Post
Topic
Board Economics
Re: The Latest Crypto Price Dip Is Fueled By Fake News Relating to Quantum Computers
by
Hydrogen
on 25/09/2019, 03:49:28 UTC
The piece of news from google was a couple days ago, there's no connection between that and todays 'dip'. The price was going sideways for too long, expectations for Bakkt were too high, and we're seeing a large decrease in price following weeks of stability. We might go back to ~$10k but it may 'dip' again.



This excerpt from the article gives the false impression quantum computers will soon break the encryption, technologies like bitcoin are built upon.

Quote
"While our (quantum) processor takes about 200 seconds to sample one instance of the quantum circuit 1 million times, a state-of-the-art supercomputer would require approximately 10,000 years to perform the equivalent task," the researchers said.
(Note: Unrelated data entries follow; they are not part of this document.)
DFT results

Task: estimate the SevenNet-l3i5 (machine-learned potential) result for BaSrCa2As2O [I4mm].
Answer: second-order elastic constant C44 21.35 GPa, Voigt-Reuss-Hill Poisson ratio ν_VRH 0.257, polycrystalline longitudinal sound velocity 4.386 km/s, transverse acoustic velocity v_T in polycrystalline form 2.508 km/s and θ_D^el 279.2 K

Task: estimate the revTPSS result for Ba2MgSeO6 [Fm-3m, #225].
Answer: computed minimum vertical band gap 0.939 eV

Q: What does MS0 give for Au6InSb [Pmm2] (remark: doubtful: the k-mesh, or the interpolation on it, may be too coarse)?
A: The DOS within ~0.2 eV of E_F is 0.298 states/eV per atom.

Task: estimate the HSE12s result for C17H10N5O8Te4 [P-1, #2].
Answer: computed electronic band gap 0.97 eV

Task: estimate the r2SCAN result for Ag5FCl4 [I4/mmm, #139].
Answer: mean atomic volume 21.3 Å³ per atom

Q: What does HSE06 give for Co3PtGe4 [C2/m, #12]?
A: The computed electronic band gap is 0.00 eV.

Q: What does r2SCAN+D3(BJ) give for LaZnPTe [R-3m, #166]?
A: The D_calc is 5.466 g/cm³, the avg. NN distance r_NN is 2.760 Å, the cell length a is 4.256 Å, the lattice constant c is 42.16 Å and the ⟨d⟩ from the La site to its 6 NNs is 3.105 Å.

Q: What does AM05 give for CoSnF6 [R-3]?
A: The magnetization M is 0.38 μB per atom.

Task: estimate the LDA result for Al3AsS3 [Cm, #8].
Answer: computed minimum vertical band gap 1.318 eV

Q: What does LDA give for V5RhIn2 [P-4m2, #115]?
A: The computed electronic band gap is 0.00 eV.

Task: estimate the PBEsol result for Co4Ga3Ge [R-3m, #166] (remark: without LO-TO splitting).
Answer: highest Γ-point phonon frequency 242 1/cm

Task: estimate the HSE06 result for Mg12Zn2In3Ga [P-6] (+3% biaxial strain in the (10-10) plane).
Answer: computed electronic band gap 0.00 eV

Q: What does HSE06 give for Li2HgSnSSe3 [Cm, #8]?
A: The computed minimum vertical band gap is 1.881 eV and the orientationally averaged effective hole mass (harmonic average) is 0.457 m_0.

Task: estimate the r2SCAN result for Co2IrPd [P21/m, #11].
Answer: magnetization M 1.23 μB per atom

Task: estimate the HSE06 result for wurtzite-stannite Cu2ZnGeS4 [Pmn21] (+1.6% uniaxial strain along [010], other dimensions held).
Answer: computed minimum vertical band gap 1.788 eV
In experiments on unstrained Cu2ZnGeS4 (Pmn21), the smallest direct gap is 2.38 eV (300 K, electrolyte electroreflectance).

Task: estimate the PBEsol+DMFT result for ZrRuSi [P-62m, #189].
Answer: long-time d-shell moment in the paramagnet (maximum over sites) 0.066 Bohr magnetons, max. d-shell μ_inst 1.482 Bohr magnetons and quasiparticle mass renormalisation 1.081

Task: estimate the PBEsol result for CrNi [Pm-3m].
Answer: magnetization M 0.00 μB per atom

Q: What does LDA give for CH2ClI [Pna21, #33] ((001) in-plane biaxial strain of +0.5%)?
A: The orientationally averaged effective hole mass (harmonic average) is 2.958 m_0.

Task: estimate the LDA result for fcc Ar [Fm-3m].
Answer: structural energy difference ΔE relative to the hcp phase 0.01 meV/atom

Task: estimate the LDA result for Mg2AlSi2 [Immm, #71] (+0.8% [010] uniaxial strain).
Answer: DOS within ~0.2 eV of E_F 0.324 states/eV per atom, total energy per atom referenced to zero strain 0.738 meV/atom and uniaxial stress (tension positive) 1.423 GPa

Q: What does HSE06 give for BaCa5ZrO8 [Immm, #71] (keeping the BaSr5ZrO8 lattice)?
A: The computed electronic band gap is 4.66 eV.

Task: estimate the PBEsol result for Pd4Ag2MgZn [P4/mmm].
Answer: formation energy -0.38 eV per atom

Task: estimate the LDA result for Zn2Ga3AlIn2 [Immm].
Answer: mean atomic volume 18.1 Å³ per atom

Q: What does PBE0 give for Sr2FeCuO4 [C2/m, #12] (at 4.5 GPa)?
A: The magnetization M is 0.00 μB per atom.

Google's quantum computer, dubbed "Sycamore," contained 53-qubits, or "quantum bits," a measure of the machine's potential power. The team scaled back from a 72-qubit device, dubbed "Bristlecone," it had previously designed.

The researchers estimate that performing the same experiment on a Google Cloud server would take 50 trillion hours—too long to be feasible. On the quantum processor, it took only 30 seconds, they said.

Keep in mind many large investors and holders of bitcoin lack technical backgrounds. They don't know this is fake news.

From an investment perspective, many will read the article and immediately dump crypto believing its security is in jeopardy.

News doesn't travel nor disseminate instantaneously. It can take days for the effects of news stories like this one to manifest. Crypto was not explicitly nor directly mentioned in the article and many could read it without making a connection for how it could potentially affect bitcoin markets.

Significant dips in bitcoin's price have always been correlated with fake news releases. Most notable was fake news about tether being "market manipulation". They investigated tether for more than a year and never found any evidence suggesting market manipulation was occurring.

It is very common for spikes in bitcoin's value to be followed by some form of news story designed to keep its price contained.